● **THE PROBLEM**
Using the article on poems in the Time & Tide Anthology, answer these questions.
1. Since what year has Solstice Shorts been going?
2. By what day can readers contribute to the crowdfund?
3. Which poet wrote "Clearance"?
══ PAGE EXTRACT
Poems in the Time & Tide Anthology

Solstice Shorts has been going since 2014, and has always been about short stories – sometimes flash (Shortest Day, Noon) sometimes longer, and quickly took up with poetry too – partly because poets were complaining that they wanted to play.

We are still crowd funding – a few days and few hundred pounds to go so I’ve been thinking about how to give you a flavour of the book without revealing too much, and thinking about those poetry books that index by first lines, because they are sometimes more memorable than the title. So I thought I’d have a stab at that. (If it grabs you, you can contribute to the crowdfund here – you have til Halloween!)

Starting with the poets!

Alison Lock, Sisterhood Of The Seas: We meet under the spire of St Nicolas’s church/where the waterfront used to be.
Angel Warwick, We Dig The Pig: In the hull of a silt-clad/ oyster smack, we dig the pig
Carl Alexandersson, Tulpaner Och Liljekonvaljer: The tulips made me think of you
Christine Ritchie, Clearance: Edging the darkness of the land, a gleam of grey
Claire Booker, Fisherman’s Daughter:My Dad was an artist with a needle – and How Women Came to Tristan da Cunha: Too late for second chances,/ they catch the island humpbacked on the sea line.
Elinor Brooks, Woman from North India on Bostadh Beach:
Elizabeth Parker, Overlord With Declan: At Arromanches, the Channel clouts concrete caissons,/ gaps the line of Mulberry B and The Watchers: Crosby Beach yearns,/ desiring feet, paws; hungriest sand/ churning slithers of light.
Emma Lee, Casting A Daughter A Drift: The earth tilts again and I stop. And When You Regret Wishing For Something Thrilling: “Should be frightened, I should be frightened.”
════
══ RECORDED DATA
We ran PET-OMAD-S (machine-learned potential) on Cr3Ge (space group Pm-3n) (-1% biaxial strain in the (001) plane) and found that its energy relative to the unstrained structure is 3.746 meV/atom and its mean in-plane normal stress in the tension-positive convention is -5.218 GPa.
When La4SnSe3 (space group I4/mmm) (+0.8% uniaxial strain along [100]) is calculated with MACE-MPA-0 (machine-learned potential), the energy relative to the unstrained structure is 0.805 meV/atom and the uniaxial stress σ (positive in tension) is 1.054 GPa.
We ran r2SCAN+D4 on silver(I) phosphate (space group P-3m1) (+1% uniaxial strain along [11-20]) and found that its energy relative to the unstrained structure is 0.289 meV/atom and its uniaxial stress σ (positive in tension) is 0.663 GPa.
When Cd5Hg3S8 (space group P3m1) (-1% biaxial strain in the (0001) plane) is calculated with r2SCAN meta-GGA, the energy relative to the unstrained structure is 1.468 meV/atom and the mean in-plane normal stress in the tension-positive convention is -0.923 GPa.
We ran SevenNet-l3i5+D3(BJ) (machine-learned potential) on ScAl2CNO (space group R-3m) (-1.5% uniaxial strain along [11-20]) and found that its energy relative to the unstrained structure is 2.190 meV/atom and its uniaxial stress σ (positive in tension) is -4.244 GPa.
We ran r2SCAN+D4 on Sr2CaGaN3 (space group P4/mmm) (+3.6% shear strain between [110] and [001]) and found that its energy relative to the unstrained structure is 2.427 meV/atom and its τ is 1.188 GPa.
When zinc-blende ZnS (-0.5% biaxial strain in the (111) plane) is calculated with r2SCAN meta-GGA, the energy relative to the unstrained structure is 0.558 meV/atom and the mean in-plane normal stress in the tension-positive convention is -0.804 GPa.
When Ga3AlP2As2 (space group P3m1) (+2.4% uniaxial strain along [1-100]) is calculated with DFT (PBEsol), the energy relative to the unstrained structure is 4.675 meV/atom and the uniaxial stress σ (positive in tension) is 2.919 GPa.
We ran SevenNet-0 (machine-learned potential) on Cu2InGaSe2S2 (space group Fmm2) (-0.75% uniaxial strain along [010]) and found that its energy relative to the unstrained structure is 0.255 meV/atom and its uniaxial stress σ (positive in tension) is -0.497 GPa.
When NaAg3ZrSe4 (space group P-43m) (+2% biaxial strain in the (111) plane, other dimensions held) is calculated with PET-OMAD-S (machine-learned potential), the energy relative to the unstrained structure is 4.605 meV/atom and the mean in-plane normal stress in the tension-positive convention is 1.308 GPa.
When wurtzite BeO (space group P63mc) (-1.5% uniaxial strain along [0001]) is calculated with DFT (PBEsol), the energy relative to the unstrained structure is 2.297 meV/atom and the uniaxial stress σ (positive in tension) is -6.761 GPa.
We ran PET-OMAD-S (machine-learned potential) on CaCuPtSi2 (space group I-4m2) (+1.2% biaxial strain in the (001) plane) and found that its energy relative to the unstrained structure is 1.981 meV/atom and its mean in-plane normal stress in the tension-positive convention is 1.627 GPa.
We ran PET-OMat-S (machine-learned potential) on Ca5NbO6 (space group C2/m) (+2.4% uniaxial strain along [100], other dimensions held) and found that its energy relative to the unstrained structure is 4.919 meV/atom and its uniaxial stress σ (positive in tension) is 4.657 GPa.
We ran DFT (PBEsol) on FeRu3Ga12 (space group Amm2) (+2.4% biaxial strain in the (001) plane) and found that its energy relative to the unstrained structure is 13.51 meV/atom and its mean in-plane normal stress in the tension-positive convention is 5.154 GPa.
We ran DFT (PBEsol) on FrCs4HBr4 (space group I4/m) (+3% uniaxial strain along [100]) and found that its energy relative to the unstrained structure is 2.040 meV/atom and its uniaxial stress σ (positive in tension) is 0.482 GPa.
We ran r2SCAN meta-GGA on AlB4N5 (space group I-4m2) (+2% uniaxial strain along [110]) and found that its energy relative to the unstrained structure is 4.371 meV/atom and its uniaxial stress σ (positive in tension) is 10.97 GPa.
════
● **ANSWER**
1. 2014
2. Halloween
3. Christine Ritchie